Consider a potential function [itex] V(x)[/itex] such that:

$$

\begin{cases}

V(x)\leq 0\text{ for }x\in[-x_0,x_0] \\

V(x)=0 \text{ for }x\not\in[-x_0,x_0]

\end{cases}

$$

Show, using the variational method that:

(a) In the 1-dimensional case [itex]\lambda^2V(x)[/itex] always possesses at least one bound state.

(b) In the 3-dimensional spherically symmetric case, [itex]V(|\vec r|)[/itex], it possesses no bound states if [itex]\lambda^2[/itex] is made sufficiently small.

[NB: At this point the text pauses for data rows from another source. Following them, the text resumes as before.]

Calculated properties

orthorhombic W2NiB2 (#71); DFT-r2SCAN; formation energy -0.46 eV per atom
FeSbO4 (Cmmm); Boltzmann equation in r²SCAN+U; share of the lattice thermal conductivity that is tunnelling between modes at 300 K by the Boltzmann equation in r2SCAN+U 0.80 %; mean width of the phonons, as a share of their frequency, at 300 K by the Boltzmann equation in r2SCAN+U 0.98 %
tetragonal CuZnAuSiTe4 (#82); r²SCAN+rVV10; bulk modulus 59 GPa
cubic Mg3CdO4(100) surface (#221); DFT-r2SCAN; surface energy 0.75 J/m²
In2Sb2C4N2H16Se7 (C2/c); r²SCAN+rVV10; formation energy -0.31 eV per atom
hexagonal ScTi (#187); r²SCAN, from the Fermi surface; mean plasma frequency 2.54 eV
tetragonal MgHfN2 (#141); DFT-HSE06; theoretical least direct gap 1.76 eV
orthorhombic Zn3Te2Se (#44), temperature: 900, bands: hse06, doping: 19; Boltzmann transport at a constant relaxation time (r²SCAN's bands fitted to HSE06's, with spin-orbit coupling); Seebeck coefficient with 10¹⁹ holes per cm³ at 900 K from the bands alone 417 μV/K; conductivity mass with 10¹⁹ holes per cm³ at 900 K 0.59 mₑ; complexity factor with 10¹⁹ holes per cm³ at 900 K 1.8; peak power factor with holes at 900 K for 10 fs 35.8 μW/(cm K²); peak power factor with holes at 900 K for 10 fs along the best axis 50.8 μW/(cm K²); ratio of the best axis's peak power factor with holes at 900 K to the worst axis's at that doping 2.1
trigonal BaCoO2 (#152); r²SCAN+U; free path beyond which half of the heat is carried at 300 K by the Boltzmann equation in r2SCAN+U 38.3 nm; share of the heat-carrying phonons' scattering that is by four-phonon collisions at 300 K by the Boltzmann equation in r2SCAN+U 11.8 %
tetragonal Nd2BiO2 (#139); DFT-r2SCAN; volume 22.5 Å³ per atom
NaCl-type BaTe; r²SCANh; volume 44.0 Å³ per atom [experiment: volume = 42.62 Å³/atom (diffraction)]
tetragonal RbZn4P3 (#123); r²SCAN for the defects, against the other code's G0W0 band edges; p-type doping limit above G0W0's valence-band top -0.06 eV; n-type doping limit below G0W0's conduction-band bottom -0.38 eV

Simulation summary

We ran RPBE ΔSCF on r2SCAN+rVV10 geometries on a surface Ru atom (bonded to H and 9 Ru, and to Si of the adsorbate; 1.2 Å below the adsorbate-free surface's top heavy atom) beside reacted SiH3(NMe2) (split into C2H7NSi (on Ru) and 2 × H (on Ru)) on Ru(0001) slab with an ordered (2×2) overlayer of O adatoms in threefold hcp positions (¼ monolayer) (coverage 0.99 per nm²) (remark: its lab check passed, but had no case like this; other products may be lower) and found that its Ru 3d5/2 core-electron binding energy (CEBE) from E_F on a scale anchored to one measured line is 279.71 eV and its Ru 3d5/2 chemical shift referenced to the substrate's own Ru 3d5/2 line is -0.28 eV.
{"compound": "ZnY2GeN4", "space_group": "No. 121", "method": "PBEsol", "remark": "without LO-TO splitting", "top zone-centre optical mode [cm-1]": 669}
{"compound": "TiIr2Ni", "space_group": "No. 119", "method": "SevenNet-0 (machine-learned potential)", "remark": "without LO-TO splitting", "top zone-centre optical mode [cm-1]": 209}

DFT results

According to r2SCAN with HSE06 band edges, TiSi$_{2}$ deposited on AlGaAs$_{2}$ (110) (remark: this method failed a lab check: a barrier's change between two contacts on one III–V crystal; this method failed a lab check: a barrier's change between two nitrides or other such compounds on Si or Ge) has an n-type Schottky barrier height of 0.843 eV and a p-type Schottky barrier height of 0.896 eV.
At the r2SCAN+rVV10 level, cubic KCl (100) grown on cubic HfO$_{2}$ (111) shows an interface separation energy of 0.350 J/m2, a shortest interatomic distance across the interface of 2.64 Å and an interfacial dipole energy of -1.27 eV.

LaRu2GeAs in #107 by HSE06 => energy of formation -0.95 eV per atom
Hf2PtH2 in #139 by SevenNet-0 (machine-learned potential) => elastic constant C11 174.6 GPa, elastic constant C12 150.4 GPa, elastic constant C13 156.8 GPa, elastic constant C33 233.8 GPa, elastic constant C44 -15.87 GPa
Ta3FeRh2 in #123 by PBEsol => bulk modulus 258 GPa
LiSeSbS in #6 by PBEsol => mean distance from the Sb site to its first shell of neighbours 2.385 Å
Ta2Nb2S7Se in #156 by r2SCAN+rVV10 => volume 19.8 Å³ per atom
Sn2O in P-3m1 by MS-B86bl => energy of formation -0.38 eV per atom
Ir2CuZn3 in #65 by r2SCAN => density 13.45 g/cm³, mean distance to the nearest neighbour 2.553 Å, lattice constant a 4.125 Å, lattice constant b 12.45 Å, lattice constant c 3.097 Å, mean distance from the Cu site to its 14 nearest neighbours 2.743 Å
MnPdNi2 in #123 by PET-OMat-S (machine-learned potential) => elastic constant C44 115.1 GPa, Poisson's ratio (Hill average) 0.286, longitudinal speed of sound in a polycrystal 5.349 km/s, transverse speed of sound in a polycrystal 2.930 km/s, elastic Debye temperature 418.4 K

Ru2O5(20-1) surface in C2/c, terminated by O (out of 5 O), with half a plane of Ru, 4 O (out of 5 O) and 2 Ru beneath by DFT-r2SCAN → vacuum work function 6.5 eV
wurtzite AlN, Y_Al-N_i complex by DFT-r2SCAN → charge-state transition level (3+/2+) referenced to the VBM -0.31 eV, charge-state transition level (2+/+) referenced to the VBM 0.22 eV, charge-state transition level (+/0) referenced to the VBM 1.28 eV, charge-state transition level (0/−) referenced to the VBM 2.08 eV, charge-state transition level (−/3−) referenced to the VBM 4.21 eV
La4PdO7 in C2/m, (20-1) surface, ending in O over La by DFT-r2SCAN → γ_surf 0.7 J m-2
tetragonal DyNbO4, Dy_Nb by DFT-HSE06 (remark: 4f levels left out) → charge-state transition level (3+/2+) referenced to the VBM 0.30 eV, charge-state transition level (3+/2+) under the CBM 5.16 eV, charge-state transition level (2+/2−) referenced to the VBM 1.25 eV, charge-state transition level (2+/2−) under the CBM 4.21 eV
orthorhombic GeS2 in Fdd2, self-trapped hole (STH) by r²SCAN+rVV10 → polaron binding energy 0.17 eV, level energy relative to the VBM (E − E_VBM) 0.66 eV, lattice distortion energy 0.49 eV
Be2Si2As3P in C2, Al_Si, at the chemical potential limit most favorable to the defect by r²SCAN with HSE06 band edges → formation energy at the VBM for charge state 0 0.88 eV, formation energy at the VBM for charge state -1 0.93 eV
wurtz-kesterite Li2ZnSnSe4, Zn_Sn by r²SCAN with HSE06 band edges (remark: further charges may be stable) → charge-state transition level (2+/0) referenced to the VBM 0.31 eV, charge-state transition level (2+/0) under the CBM 2.26 eV, charge-state transition level (−/2−) referenced to the VBM 1.47 eV, charge-state transition level (−/2−) under the CBM 1.10 eV
scheelite-type SrWO4, O_i by r²SCAN with HSE06 band edges → number of singly occupied orbitals in the +2 charge state 0.00, number of singly occupied orbitals in the +1 charge state 1, number of singly occupied orbitals in the 0 charge state 0.00, number of singly occupied orbitals in the -1 charge state 1, number of singly occupied orbitals in the -2 charge state 0.00
AgZn2AlS4 in I-42m, H_i, at the chemical potential limit most favorable to the defect by r²SCAN with HSE06 band edges → formation energy at the VBM for charge state +1 0.15 eV, formation energy at the VBM for charge state 0 2.61 eV, formation energy at the VBM for charge state -1 4.21 eV
Mg2Cd2Te3Se(11-1) surface in C2, MgCdTeSe-terminated, with Mg beneath and, on the other side, CdTe-terminated, with Te beneath by r²SCAN+rVV10 → mean surface excess energy per unit area 0.44 J m-2, isotropic part of the mean tensile surface stress 0.2 N/m
PdCrO2(01-12) surface in R-3m, O-terminated, with PdCr beneath by DFT-r2SCAN → outward displacement of the outermost O atoms relative to the slab centre -0.04 Å
ZrNi2 in Fd-3m, neutral Ni vacancy, Ni-rich by DFT-r2SCAN → unrelaxed defect formation energy 2.60 eV, change in net magnetic moment 0.0 μB
CdZn2O3(010) surface in Cc, CdZnO-terminated, with O beneath, from the bulk band edges by DFT-HSE06 → E_vac − E_CBM 4.8 eV
BaSr2Ca(111) surface in Fm-3m, Sr-terminated, with Ca beneath and, on the other side, Ba-terminated, with Sr beneath by DFT-r2SCAN → mean surface excess energy per unit area 0.46 J m-2, isotropic part of the mean tensile surface stress 0.3 N/m
monoclinic ZrO2 in P21/c, F_O-Mg_Zr complex by DFT-HSE06 (remark: shallow levels aren't counted) → lowest stable q -1 e
Gd2CuO4 in Cmce, (311) surface, ending in half a plane of O over 2 O and Gd2O, from the bulk band edges by DFT-r2SCAN → valence band maximum below the vacuum level 5.4 eV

Simulation summary

In the lab, Ga3InN4 (alloy, P63mc) shows a band gap of 2.55 eV (film, 105 nm, 295 K, optical transmission). HSE06 gives Ga3InN4 (No. 115) (ε_[100] = +0.75%, uniaxial) a calculated band gap of 2.01 eV.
Calculated properties

PbS₂ (0001) surface (#164)
functional: r2SCAN+rVV10
E_surf: 0.2 J m-2

B₂Mn₂Si (#65)
functional: r²SCAN
bulk elastic modulus: 176 GPa

S₆Sn₅ (#2)
functional: r²SCAN
heat of formation: -0.4 eV/atom

CoPtTi (#63), compare: mixture
functional: RPBE
RPBE equilibrium volume: 14.08 Å^3/atom
formation energy computed using the RPBE functional: -0.616 eV/atom
largest atomic magnetic moment calculated with the RPBE functional: 0.00 μB

HfV2O6 (C2/m)
functional: HSE06
V/N: 14 Å^3/atom

GeMg₆O₈ (#225), gap: G0W0, wavelength: 150, thickness: 500
functional: G0W0 from r2SCAN
calculated G0W0 band gap used for the scissor correction of the spectrum: 7.61 eV

BaBe2N2 (I4/mcm), (001) surface
functional: r²SCAN
ionization potential: 1.2 eV

H₂O₂Sr (100) surface (#62)
functional: r²SCAN
ionization potential: 5.2 eV

ordered ZnSe₀.₈S₀.₂ (#160)
functional: HSE06
calculated Eg: 2.5 eV
observed: ZnSe0.8S0.2 (P63mc): band gap = 2.84 eV (nanostructure, UV-vis absorption edge)

PrPtBi (F-43m), (110) surface
functional: r²SCAN
workfunction: 3.5 eV

Na4CrO5 (I4)
functional: r2SCAN+U
total magnetic moment per atom: 0.0 Bohr magnetons per atom

ε-Cu₃Sb (#59)
functional: r²SCAN
heat of formation: 0.1 eV/atom
observed: Cu3Sb (phase not stated): formation enthalpy = -2.5 kcal/mol (298 K)

ordered CuGaSe₁.₅S₀.₅ (#5)
functional: r²SCAN
bulk elastic modulus: 73 GPa

Mg₂N₃Sb (#12)
functional: HSE06
calculated Eg^dir: 3.54 eV

AlB₄Ti₃ (#47)
functional: r²SCAN
bulk elastic modulus: 201 GPa

MgO₆Sr₂Te (111̄) surface (#12)
functional: r²SCAN
E_surf: 1.4 J m-2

Simulation summary

## H/Si(110) at a coverage of one H on every top-layer Si atom, etch step (*Si)(*SiH)SiCl2 + Cl2(g) → (*SiH)SiCl3 + *SiCl (Cl2 breaking the Si-Si back bond; once the site has reacted with 1 HCl), periodic slab with a lateral area of 1.25 nm²
r2SCAN+rVV10 results
Si-Cl distance at the transition state (a bond that the reaction forms, shorter of two): 3.64 Å
Si-Cl distance at the transition state (a bond that the reaction forms, longer of two): 4.38 Å
TS bond distance of the Cl–Cl bond cleaved in the reaction: 2.02 angstrom
TS bond distance of the Si–Si bond cleaved in the reaction: 2.69 angstrom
DFT results

[vdW-DF-cx] W₂NbTa (space group Pmmm), (001) biaxial strain, ε = +3%: density of electronic states g(E) within roughly 0.2 eV on either side of the Fermi level = 0.675 states/eV per atom, Fermi-surface average of vF = 6.747 10⁵ m/s, total energy per atom referenced to zero strain = 27.68 meV/atom, average in-plane normal stress (+ tensile, − compressive) = 9.044 GPa
[PBEsol] Al₆As₅Sb (space group Pm): calculated Eg^dir = 0.866 eV
[SevenNet-0 (machine-learned potential)] Ti₆C₅O (space group C2/m): formation energy from the elements = -1.3 eV atom⁻¹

**2. The attempt at a solution**

The idea is to use the variational method, i.e.:

$$

\frac{\langle\psi|H|\psi\rangle}{\langle \psi|\psi\rangle}\geq E_{ground},

$$

to show that the average value of the energy is negative and hence the ground state energy is negative.

In my first attempt I used a gaussian trial function:

$$

\psi(x)=\left(\frac{2a}{\pi}\right)^{1/4}e^{-ax^2}.

$$

However the problem is that it turns out that the average value of the kinetic energy is [itex]\hbar^2a/2m[/itex] and so, in order to determine whether the average energy is negative or not we need to know [itex]a[/itex] explicitly. However, this is not possible since we have no insight on the actual shape of the potential.

It seems to me that this thing will turn out to be a problem for every trial function. How can I do that?

Thank you